I'm trying to use Snowpark within Python recipe.
from dataiku.snowpark import DkuSnowpark
This works in DSS, but when I tried to run this code in local VS Code, it returns error "ModuleNotFoundError: No module named 'dataiku.snowpark'".
I want to edit and run .py script in local VS Code through Dataiku extension.
P.S. I already installed the API packages.
import dataiku, dataikuapi
Operating system used: Windows 10
Answers
-
Turribeach Dataiku DSS Core Designer, Neuron, Dataiku DSS Adv Designer, Registered, Neuron 2023 Posts: 2,043 Neuron
You need to install the Dataiku internal API package for that to work. Have a look at this page:
-
I have already installed the two pakcages.

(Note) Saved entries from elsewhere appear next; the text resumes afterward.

First-principles data

Calculations on Ti4TaCo in Cmmm with r2SCAN meta-GGA yield a site moments (Ta) of 0.20 μB and a site moments (Co) of 1.46 μB.

With r2SCAN meta-GGA, we obtain for Pt₄Fe in I4/m, #87 a nearest neighbours (Pt–Pt) of 2.72 Å and a nearest neighbours (Fe–Pt) of 2.73 Å.

With r2SCAN meta-GGA, we obtain for InFeMn₇Nb₃ in P3m1, #156 a plasma frequency of 1.18 eV, a rms Fermi velocity of 1.01 ×10⁵ m/s, a resistivity times mean free path of 38.6 ×10⁻¹⁶ Ω m², a lowest plasma frequency of 1.10 eV, a highest plasma frequency of 1.22 eV and a resistivity times mean free path along best axis of 36.1 ×10⁻¹⁶ Ω m².

With r2SCAN meta-GGA, we obtain for AgPtSr₂ in P4/mmm, #123 a states at Fermi level with spin-orbit coupling of 0.52 per eV per atom.

Calculations on Zr₄CNS₂ in P3̄m1, #164 with r2SCAN meta-GGA yield an electrons per atom (filled shells, Zr 4d) of 2.8, a band centre from the Fermi level (filled shells, Zr 4d) of -3.62 eV, an electrons per atom (filled shells, C 2p) of 3.3, a band centre from the Fermi level (filled shells, C 2p) of -3.70 eV, an electrons per atom (filled shells, N 2p) of 4.1 and a band centre from the Fermi level (filled shells, N 2p) of -5.62 eV.

With r2SCAN meta-GGA, we obtain for ordered YMg₀.₂Zn₀.₈ in P4/mmm, #123 a mean Bader charge (Y) of 1.39 e, a mean Bader charge (Mg) of -0.69 e and a mean Bader charge (Zn) of -1.57 e.

Calculations on Zr3SnO in Cmcm with r2SCAN meta-GGA yield a permittivity at 633 nm (ε1) of 2.0 and a permittivity at 633 nm (ε2) of 19.

Calculations on AlAg₂SrSi in Imm2, #44 with r2SCAN meta-GGA yield a field gradient Vzz (Sr) of 2.75 ×10²¹ V/m², a field gradient's asymmetry (Sr) of 0.75, a quadrupole coupling size (Sr) of 20.3 MHz, a highest NQR line (Sr) of 3.22 MHz, a field gradient Vzz (Al) of 1.43 ×10²¹ V/m² and a field gradient's asymmetry (Al) of 0.73.

With r2SCAN meta-GGA, we obtain for V3Rh2Ir3 in Immm a unscreened plasma energy of free electrons of 4.77 eV, a least unscreened plasma energy over polarisations of 4.18 eV, a sunlight absorbed by an opaque piece of 32 %, a daylight through a 10 nm film of 8 %, a width of hyperbolic range of 0.00 eV and a mean interband ε2 from 800 to 2500 nm of 60.

With r2SCAN meta-GGA, we obtain for RuCr₂C in R3m, #160 a unscreened plasma energy of free electrons of 3.37 eV, a least unscreened plasma energy over polarisations of 2.48 eV, a lowest plasmon of 11.81 eV, a plasmonic quality −ε1/ε2 at 633 nm of 0.12, a sunlight absorbed by an opaque piece of 32 % and a daylight through a 10 nm film of 9 %.

With r2SCAN meta-GGA, we obtain for Li2IrIn in F-43m a nearest neighbours (Li–In) of 2.71 Å, a nearest neighbours (Li–Ir) of 2.71 Å and a nearest neighbours (Li–Li) of 2.71 Å.

With r2SCAN meta-GGA, we obtain for Ga₂RuTh in P2₁/m, #11 a field gradient Vzz (Th) of 18.2 ×10²¹ V/m², a field gradient's asymmetry (Th) of 0.24, a quadrupole coupling size (Th) of 1370 MHz, a highest NQR line (Th) of 406 MHz, a field gradient Vzz (Ru) of 17.6 ×10²¹ V/m² and a field gradient's asymmetry (Ru) of 0.10.

With r2SCAN meta-GGA, we obtain for Cu6Au2Ga in C2/m a states at the Fermi level per eV per atom of its element (Cu 3d) of 0.089, a states at the Fermi level per eV per atom of its element (Au 5d) of 0.089, a states at the Fermi level per eV per atom of its element (Ga 4s) of 0.11 and a states at the Fermi level per eV per atom of its element (Ga 4p) of 0.47.

Calculations on NpTlLiF₆ in P3̄1c, #163 with r2SCAN+U yield a sizes of spin moments (with spin-orbit coupling, Np) of 2.45 μB and a net spin moment (with spin-orbit coupling) of 2.87 μB per formula unit.

Calculations on Ac₃Si₂O₇Cl₃ in P2₁, #4 with r2SCAN meta-GGA yield a formation energy of -3.37 eV per atom.

Calculations on WPaBa₂O₆ in Fm3̄m, #225 with r2SCAN+U yield a mean Bader basin volume (Ba) of 23.4 Å³, a mean Bader basin volume (Pa) of 15.0 Å³, a mean Bader basin volume (W) of 12.6 Å³ and a mean Bader basin volume (O) of 13.8 Å³.

With r2SCAN+U, we obtain for Sr2InMoO6 in P21/c a field gradient Vzz (Sr) of -4.95 ×10²¹ V/m², a field gradient's asymmetry (Sr) of 0.33, a quadrupole coupling size (Sr) of 36.5 MHz, a highest NQR line (Sr) of 6.03 MHz, a field gradient Vzz (In) of 7.37 ×10²¹ V/m² and a field gradient's asymmetry (In) of 0.23.

Calculations on La₄Sb₂AsN₂ in C2/m, #12 with r2SCAN+rVV10 yield a wavelength (dip in reflectance) of 610 nm and a reflectance (dip in reflectance) of 25 %.

Calculations on RhTlRb₂Cl₆ in Fm3̄m, #225 with HSE06 hybrid DFT yield a calculated band gap of 2.44 eV.

Calculations on La3Ta2N6 in I4/mmm with r2SCAN meta-GGA yield a bulk modulus of 172 GPa.

With r2SCAN meta-GGA, we obtain for Ca2PdSn in Amm2 a nearest neighbours (Pd–Sn) of 2.64 Å, a nearest neighbours (Ca–Pd) of 3.02 Å and a nearest neighbours (Ca–Sn) of 3.20 Å.

With r2SCAN meta-GGA, we obtain for GaZn₃Pt₄Ca₂ in P4̄m2, #115 a resistivity times mean free path along worst axis of 23.8 ×10⁻¹⁶ Ω m².

Calculations on TmNa₃Cl₆ in R3̄, #148 with r2SCAN+rVV10 yield a nearest neighbours (Tm–Cl) of 2.59 Å and a nearest neighbours (Na–Cl) of 2.72 Å.

Calculations on NaMnF3 in Pnma with r2SCAN+U yield a largest spin moment within a sphere of 4.25 μB, a mean spin splitting in the top 1 eV of filled states of 0.002 eV, a mean spin splitting in the bottom 1 eV of empty states of 0.005 eV and a best other order less best altermagnet of 3.3 meV per magnetic atom.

import dataiku, dataikuapi
I'm able to import dataiku, but not dataiku.snowpark.
-
Turribeach Dataiku DSS Core Designer, Neuron, Dataiku DSS Adv Designer, Registered, Neuron 2023 Posts: 2,043 Neuron
This is an interesting one. It looks like the internal client package doesn't include the snowpark wrapper. From what I can see DSS is loading these from the installation directory. For instance in my system the files are in the following location:
/Users/my_user/Library/DataScienceStudio/kits/dataiku-dss-12.5.0-osx/python/dataiku/snowpark
So I fixed this by copying this snowpark directory to the directory where I got the internal client installed:
/Library/Frameworks/Python.framework/Versions/3.10/lib/python3.10/site-packages/dataiku/
Then I got the Snowflake snowpark package installed (pip3 install snowflake-snowpark-python) and I was able to import dataiku.snowpark in my local Jupyter env:
-
Thank you, I'll take a try, it looks promissing!
Does it imply the package downloaded from this code below does not include Snowpark component?
pip install --trusted-host 10.xxx.xxx.xxx https://10.xxx.xxx.xxx/public/packages/dataiku-internal-client.tar.gz
-
Turribeach Dataiku DSS Core Designer, Neuron, Dataiku DSS Adv Designer, Registered, Neuron 2023 Posts: 2,043 Neuron
Exactly.